Nothing should be left out. Give all the data again exactly as written.

[Material for the task Boundary: Start]

Crystal record: Sn3SSe4Te (P3m1)

Sn3SSe4Te was built from Hf3SSe4Te (P3m1; itself made from HfSe2 by substitution) by replacing Hf by Sn.

We optimised the atoms and lattice with plane-wave PBE+D3(BJ), keeping the symmetry.

Computing times, on virtual CPUs of a shared Intel Xeon (Granite Rapids) server
Method | k-points | One run
PBE+D3(BJ) | 11×11×2 | 2.6 min on 1 CPU
r2SCAN | 11×11×2 | 81 s on 1 CPU
One run is the wall time to compute the 9-atom cell from scratch, at fixed geometry with those k-points, plus any analysis of its bands, orbitals and charges, which differs between methods.

The density of states is a broadened average over interpolated bands, and can be 20% or more from the value at the Fermi level itself. The formation energy's elemental references include the S8 molecule.

The crystal is trigonal (P3m1). Its primitive cell in JSON:
{"lattice_angstrom": [[3.842, 0.0, 0.0], [-1.921, 3.3273, 0.0], [0.0, 0.0, 18.2064]], "species": ["S", "Se", "Se", "Se", "Se", "Te", "Sn", "Sn", "Sn"], "fractional": [[0.6667, 0.3333, 0.9141], [0.6667, 0.3333, 0.2339], [0.3333, 0.6667, 0.08], [0.6667, 0.3333, 0.5891], [0.3333, 0.6667, 0.7646], [0.3333, 0.6667, 0.4264], [0.0, 0.0, 0.9928], [0.0, 0.0, 0.3216], [0.0, 0.0, 0.6776]]}

Property | PBE+D3(BJ)
Formation energy (eV/atom) | −0.334
Volume per atom (Å³) | 25.86
Density of states at E_F (states/eV per atom) | 0.19

It has no band gap in PBE+D3(BJ), and the states at the Fermi level are mainly Te p and Se p.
Monoclinic Ba2Mg4PdPt from first principles

This crystal was modelled from BaMg2Pt (Cmcm; itself a constructed crystal) by making a 1 + 1 superlattice of Pt and Co (001) planes (on the ordered crystal's own axes), then rearranging the Co and Pt atoms into a pattern of space group Pm, then replacing Co by Pd.

Method
The DFT code relaxed the cell in PBEsol, with the DFT code's soft PAW datasets, plane waves to 420 eV, Gaussian smearing of 0.1 eV. That geometry also served for the hybrid HSE06. A copy was also relaxed with the machine-learned potential MACE-MPA-0.

Computing times, on virtual CPUs of a shared AMD EPYC server
Method | k-points | One run
PBEsol | 4×4×4 | 2.3 min on 6 CPUs
r2SCAN | 4×4×4 | 1.8 min on 6 CPUs
HSE06 | 4×4×4 | 4.1 min on 16 CPUs
HSEsol | 4×4×4 | 3.5 min on 16 CPUs
MACE-MPA-0 | n/a | under 1 s on 1 CPU
One run is the wall time to compute the 24-atom cell from scratch, at fixed geometry with those k-points, plus any analysis of its bands, orbitals and charges, which differs between methods.

HSE06 tends to make a metal's bands too wide and its moments too large, so a GGA is often nearer to measurement. The density of states is a broadened average over interpolated bands, and can be 20% or more from the value at the Fermi level itself.

Structure
Monoclinic, Pm (No. 6), with a = 8.765 Å, b = 8.170 Å, c = 8.766 Å, β = 97.9°
Mg 2c (0.327, 0.311, 0.329), 2c (0.660, 0.309, 0.993), 2c (0.994, 0.310, 0.659), 2c (0.336, 0.189, 0.001), 2c (0.668, 0.188, 0.668), 2c (0.002, 0.190, 0.337)
Ba 1b (0.050, 1/2, 0.053), 1b (0.381, 1/2, 0.714), 1b (0.718, 1/2, 0.382), 1a (0.615, 0, 0.279), 1a (0.944, 0, 0.944), 1a (0.279, 0, 0.616)
Pd 1b (0.441, 1/2, 0.108), 1b (0.774, 1/2, 0.774), 1a (0.221, 0, 0.221)
Pt 1b (0.106, 1/2, 0.439), 1a (0.556, 0, 0.889), 1a (0.890, 0, 0.557)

[Material for the task Boundary: End]

* Problem solution:
Crystal record: Sn3SSe4Te (P3m1)

Sn3SSe4Te was built from Hf3SSe4Te (P3m1; itself made from HfSe2 by substitution) by replacing Hf by Sn.

We optimised the atoms and lattice with plane-wave PBE+D3(BJ), keeping the symmetry.

Computing times, on virtual CPUs of a shared Intel Xeon (Granite Rapids) server
Method | k-points | One run
PBE+D3(BJ) | 11×11×2 | 2.6 min on 1 CPU
r2SCAN | 11×11×2 | 81 s on 1 CPU
One run is the wall time to compute the 9-atom cell from scratch, at fixed geometry with those k-points, plus any analysis of its bands, orbitals and charges, which differs between methods.

The density of states is a broadened average over interpolated bands, and can be 20% or more from the value at the Fermi level itself. The formation energy's elemental references include the S8 molecule.

The crystal is trigonal (P3m1). Its primitive cell in JSON:
{"lattice_angstrom": [[3.842, 0.0, 0.0], [-1.921, 3.3273, 0.0], [0.0, 0.0, 18.2064]], "species": ["S", "Se", "Se", "Se", "Se", "Te", "Sn", "Sn", "Sn"], "fractional": [[0.6667, 0.3333, 0.9141], [0.6667, 0.3333, 0.2339], [0.3333, 0.6667, 0.08], [0.6667, 0.3333, 0.5891], [0.3333, 0.6667, 0.7646], [0.3333, 0.6667, 0.4264], [0.0, 0.0, 0.9928], [0.0, 0.0, 0.3216], [0.0, 0.0, 0.6776]]}

Property | PBE+D3(BJ)
Formation energy (eV/atom) | −0.334
Volume per atom (Å³) | 25.86
Density of states at E_F (states/eV per atom) | 0.19

It has no band gap in PBE+D3(BJ), and the states at the Fermi level are mainly Te p and Se p.
Monoclinic Ba2Mg4PdPt from first principles

This crystal was modelled from BaMg2Pt (Cmcm; itself a constructed crystal) by making a 1 + 1 superlattice of Pt and Co (001) planes (on the ordered crystal's own axes), then rearranging the Co and Pt atoms into a pattern of space group Pm, then replacing Co by Pd.

Method
The DFT code relaxed the cell in PBEsol, with the DFT code's soft PAW datasets, plane waves to 420 eV, Gaussian smearing of 0.1 eV. That geometry also served for the hybrid HSE06. A copy was also relaxed with the machine-learned potential MACE-MPA-0.

Computing times, on virtual CPUs of a shared AMD EPYC server
Method | k-points | One run
PBEsol | 4×4×4 | 2.3 min on 6 CPUs
r2SCAN | 4×4×4 | 1.8 min on 6 CPUs
HSE06 | 4×4×4 | 4.1 min on 16 CPUs
HSEsol | 4×4×4 | 3.5 min on 16 CPUs
MACE-MPA-0 | n/a | under 1 s on 1 CPU
One run is the wall time to compute the 24-atom cell from scratch, at fixed geometry with those k-points, plus any analysis of its bands, orbitals and charges, which differs between methods.

HSE06 tends to make a metal's bands too wide and its moments too large, so a GGA is often nearer to measurement. The density of states is a broadened average over interpolated bands, and can be 20% or more from the value at the Fermi level itself.

Structure
Monoclinic, Pm (No. 6), with a = 8.765 Å, b = 8.170 Å, c = 8.766 Å, β = 97.9°
Mg 2c (0.327, 0.311, 0.329), 2c (0.660, 0.309, 0.993), 2c (0.994, 0.310, 0.659), 2c (0.336, 0.189, 0.001), 2c (0.668, 0.188, 0.668), 2c (0.002, 0.190, 0.337)
Ba 1b (0.050, 1/2, 0.053), 1b (0.381, 1/2, 0.714), 1b (0.718, 1/2, 0.382), 1a (0.615, 0, 0.279), 1a (0.944, 0, 0.944), 1a (0.279, 0, 0.616)
Pd 1b (0.441, 1/2, 0.108), 1b (0.774, 1/2, 0.774), 1a (0.221, 0, 0.221)
Pt 1b (0.106, 1/2, 0.439), 1a (0.556, 0, 0.889), 1a (0.890, 0, 0.557)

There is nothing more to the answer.